The 45-gram median for PV contrasts with a 1,001-gram median for coal.

Nuclear energy was found to have a large range even after harmonization reduced the published range by 50 percent, to 4-110 grams. The median harmonized estimate for nuclear is 12 grams, very similar to that of many renewable technologies.

Concentrated solar power's medians were 26 grams for parabolic trough plants and 38 grams for power towers. Thanks to harmonization, the variability in estimates for CSP was reduced by 91 percent.

Thin-film solar cell technology demonstrated very low greenhouse-gas emissions: a median of 20 grams for amorphous silicon; 14 for cadmium-telluride; and 26 for copper indium gallium diselenide, with overall ranges reduced from 19-95 grams to 18-52 grams equivalent carbon dioxide per kilowatt-hour.

For wind, the harmonization study was able to narrow down the wide range of published estimates - 1.7-81 grams - to a harmonized range of 3-45 grams (a 47 percent reduction) and a more reliable median of 11 grams of carbon dioxide per square meter.

The Fine Art of Comparing Apples to Apples

"We did a systematic review of the literature - not just peer-reviewed journals, but government reports, theses, reports from non-government organizations and private companies," Heath said. "We had to verify them all."

The team brought in experts from different disciplines, including technology experts, literature search experts, and experts in LCA.

"We screened for quality and for transparency, and we screened out the studies that were of older technologies that probably won't be going forward."

If a study didn't use sound methods, it was out. But if a good study lacked a particular variable - such as not considering decommissioning - the team used formulas to add in greenhouse-gas emissions from those activities so the otherwise-satisfactory study could be included.

"After our quantitative adjustments, each study included in the final analysis was consistent in the broad sense, if not in every detail," Heath said.

Harmonization studies help guide policy locally, statewide, and nationally. Lobbyists, lawmakers, and the cost-analysis community can all use the harmonization estimates as building blocks to make their own estimates for specific projects or to guide policy.

"They can get numbers to plug into their own models; they can use our literature to assess the climate impacts of transitioning to new forms of energy," Heath said.

Findings Appear in Special Edition of Journal of Industrial Ecology
The NREL method is being heralded as an important step forward in LCA studies that paints a clearer picture of the environmental penalties and benefits of different technologies.

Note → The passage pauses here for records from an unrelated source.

Simulation summary

| Formula | Space group | Case | Method | Result |
|---|---|---|---|---|
| LiLa2TaO6 | P21/c | +2% biaxial strain in the (001) plane | PBEsol | electron effective mass 2.16 m_e |
| tetragonal MgSnSe2 | P4mm | - | r2SCAN+rVV10 | calculated band gap 0.63 eV |
| rhombohedral InBiSe2Te | R3m | - | PET-OMAD-S+D3(BJ) (machine-learned potential) | bulk modulus 49 GPa |
| hexagonal W4V9As | P63/mmc | - | PBE | lattice constant a 7.805 Å; lattice constant c 8.236 Å |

Calculated properties

Calculations on the reaction [C2H3O2]* + MoOCl4 → Cl* + [C2H3O2]MoOCl3 at a full inhibitor layer of acetic acid (bound by AcOH + OH* → C2H3O2* + H2O; 3.4 per nm²), less one molecule per cell, on OH-terminated amorphous SiO₂ (4.1 OH nm⁻²) (1.45 nm² supercell, gas pressure 10 Pa) with transition-state theory on rev-vdW-DF2//r2SCAN+rVV10 (remark: not checked against measurements; from a constrained structure, not a true saddle; one patch of a glass that a learned potential made; the slab has a lower form; with estimated vibrations) yield a log10(net TOF / s⁻¹) at 250 °C, without competing reactions of -10.8, a log10(net TOF / s⁻¹) at 400 °C, without competing reactions of -8.5 and a log10(net TOF / s⁻¹) at 550 °C, without competing reactions of -7.0.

Calculated properties

Compound; Symmetry; Functional; Largest shear piezoelectric strain constant [pC/N]
K3InF6; R-3; a symmetry test for piezoelectricity; 0.0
Simulation summary

At the PBE+U level, Ba2HfCrO6 [I4/mmm] shows a magnetic moment of 0.0 μ_B/atom. According to DFT (LDA), Zn2SSe [P3m1] (-0.5% uniaxial strain along [0001]) has a calculated minimum direct band gap of 1.282 eV. At the DFT (PBEsol) level, Nb3W3Al2 [R32] shows a formation energy per atom of -0.1 eV/atom. At the PBE+D3(BJ) level, W4SSe7 [Pm] shows a lattice parameter along the a axis of 5.652 Å, a lattice constant b of 3.264 Å, a lattice parameter c of 12.73 Å, a theoretical density of 9.335 g/cm3, an average distance from each atom to its closest neighbor of 2.503 Å and an interaxial angle β in the conventional cell of 90.01 deg. According to HSE06@PBE, MgZn5S3Se3 [P3m1] has a calculated band gap of 2.6 eV. According to DFT (PBE), V2Se5 [I4/mmm] has a formation energy per atom of -0.2 eV/atom. At the SevenNet-l3i5+D3(BJ) (machine-learned potential) level, GaAlAs2 [Pm] shows a ΔE relative to the Cm configuration of 0.012 meV atom⁻¹. According to DFT (PBEsol), Al2SiGeO7 [Cm] has a formation energy per atom of -2.6 eV/atom. At the DFT (PBEsol) level, Mn5FeSn2 [Amm2] shows a density of states within about 0.2 eV of the Fermi energy of 0.801 states/eV per atom, a spin polarisation near the Fermi level of 19.94 % and a maximum local spin moment of 1.614 μ_B. According to DFT (PBEsol), Co2NiSi6 [I4/mmm] ((110)-plane biaxial strain: -0.8%) has a density of states within about 0.2 eV of the Fermi energy of 0.254 states/eV per atom. According to PET-OMAD-S (machine-learned potential), C15 Pt2La [Fd-3m] has a formation energy per atom of -1.1 eV/atom. At the WC level, WMoC [P3m1] (ε_[1-100] = -1.5%, uniaxial) shows a density of states within about 0.2 eV of the Fermi energy of 0.474 states/eV per atom, a Fermi-surface average of vF of 6.504 10⁵ m/s, an E_strain of 3.909 meV atom⁻¹ and a σ (uniaxial, tension positive) of -6.341 GPa. According to PW91, Ga2AlSb3 [I-4m2] (remark: doubtful: it includes the strain energy of another functional's geometry) has a formation energy per atom of -0.2 eV/atom. At the PET-OMat-S (machine-learned potential) level, In2PSb [R3m] shows a volume per atom of 31 Å³/atom. According to DFT (PBEsol), SnSi3Ge4 [Pmm2] has a lattice parameter along the a axis of 4.016 Å, a lattice constant b of 8.043 Å, a lattice parameter c of 5.693 Å, a theoretical density of 4.456 g/cm3 and an average distance from each atom to its closest neighbor of 2.430 Å. According to DFT (PBE), NiAgCu2 [P2] has a density of states within about 0.2 eV of the Fermi energy of 0.511 states/eV per atom.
Simulation summary

crystal & case & method & remark & result \\
\hline
the reaction CH2CCCCH* + O* → CHCCCCH* + OH* on Mo(110) & - & harmonic transition-state theory on optB88-vdW//rev-vdW-DF2 & the same calculation in rev-vdW-DF2 missed its lab check on barriers & base-10 logarithm of the per-site forward rate constant in s⁻¹ at 200 °C and unit coverages -3.2; base-10 logarithm of the per-site forward rate constant in s⁻¹ at 300 °C and unit coverages -0.4; base-10 logarithm of the per-site forward rate constant in s⁻¹ at 400 °C and unit coverages 1.5; log10 of the backward rate constant in site⁻¹ s⁻¹ at 300 °C and unit coverages 6.2 \\
reaction Ru(EtCp)(dmpd)* → Ru(cyclo[C(CHCH3)CHCHCHCH])(dmpd)* + H* on Ru(0001) precovered with 5.0 O per nm² & 1.59 nm² cell, dmpd: 2,4-dimethylpentadienyl & harmonic transition-state theory on RPBE//rev-vdW-DF2 & the barrier may be too high, as the path starts above the reactants' lowest state; may be too fast, as any rise to the separated fragments isn't counted; the reactant is unbound in this method, so this means little & log10 k_fwd (s⁻¹) at 200 °C 1.2; log10 k_fwd (s⁻¹) at 300 °C 3.1; log10 k_fwd (s⁻¹) at 400 °C 4.5 \\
Sc3S4 in C2/m, No. 12 by r2SCAN -> ω_max 355 1/cm, average phonon frequency 232 1/cm, Debye temperature from the first moment of the phonon density of states 444 K, width of the widest forbidden frequency range between phonon bands 0 1/cm, zero-point energy 43.1 meV per atom, specific heat cv at 298 K 0.594 J/g·K
strontium dialuminate in Pmn2_1, No. 31 by r2SCAN -> ω_max 978 1/cm, highest longitudinal-optic mode frequency at the Brillouin zone centre 978 1/cm, average phonon frequency 455 1/cm, Debye temperature from the first moment of the phonon density of states 873 K, width of the widest forbidden frequency range between phonon bands 35 1/cm, zero-point energy 84.6 meV per atom
InSb-IV in Cmcm by r²SCAN+rVV10 -> ω_max 153 1/cm, average phonon frequency 86 1/cm, Debye temperature from the first moment of the phonon density of states 166 K, width of the widest forbidden frequency range between phonon bands 0 1/cm, zero-point energy 16.0 meV per atom, specific heat cv at 298 K 0.207 J/g·K; vs measured: InSb (F-43m): Debye temperature 202 K
AgOF in P-1, No. 2 by r2SCAN -> ω_max 1412 1/cm, average phonon frequency 211 1/cm, Debye temperature from the first moment of the phonon density of states 404 K, width of the widest forbidden frequency range between phonon bands 1061 1/cm, zero-point energy 39.2 meV per atom, specific heat cv at 298 K 0.472 J/g·K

NREL's findings appear in six articles and an editorial in the April special supplemental issue of the Journal of Industrial Ecology on Meta-Analysis of Life Cycle Assessments.

Also contributing to the findings were subcontractors and researchers from DOE's Brookhaven National Laboratory.

"This is great work," said Reid Lifset, editor of the Journal of Industrial Ecology. "Garvin and his crew have done something very important."

A Crucial Tool for Future Decision Making
"As a society, we need to better understand what the effects of our energy choices are," Heath said. "Greenhouse gases and climate change are a part of the discussion. As we try to envision what our future energy system will look like, we need an accurate picture of what that transition will mean."

"The scope of these syntheses is staggering and provides real insight into what can be done with the burgeoning research literature in industrial ecology," Lifset said.

Peter Crane, Yale University's dean of Forestry and Environmental Studies, agreed: "The application of meta-analysis to life cycle assessment is an important advance. Decision-makers seeking to make greener choices need a way to make sense of the information that is coming at them so quickly now. This can help."

Heath added: "If we care about stabilizing our climate, we need to look at greenhouse gases. This study assembled the best available and most robust evidence. It helps us see the state of our planet, and it can help us make better decisions going forward."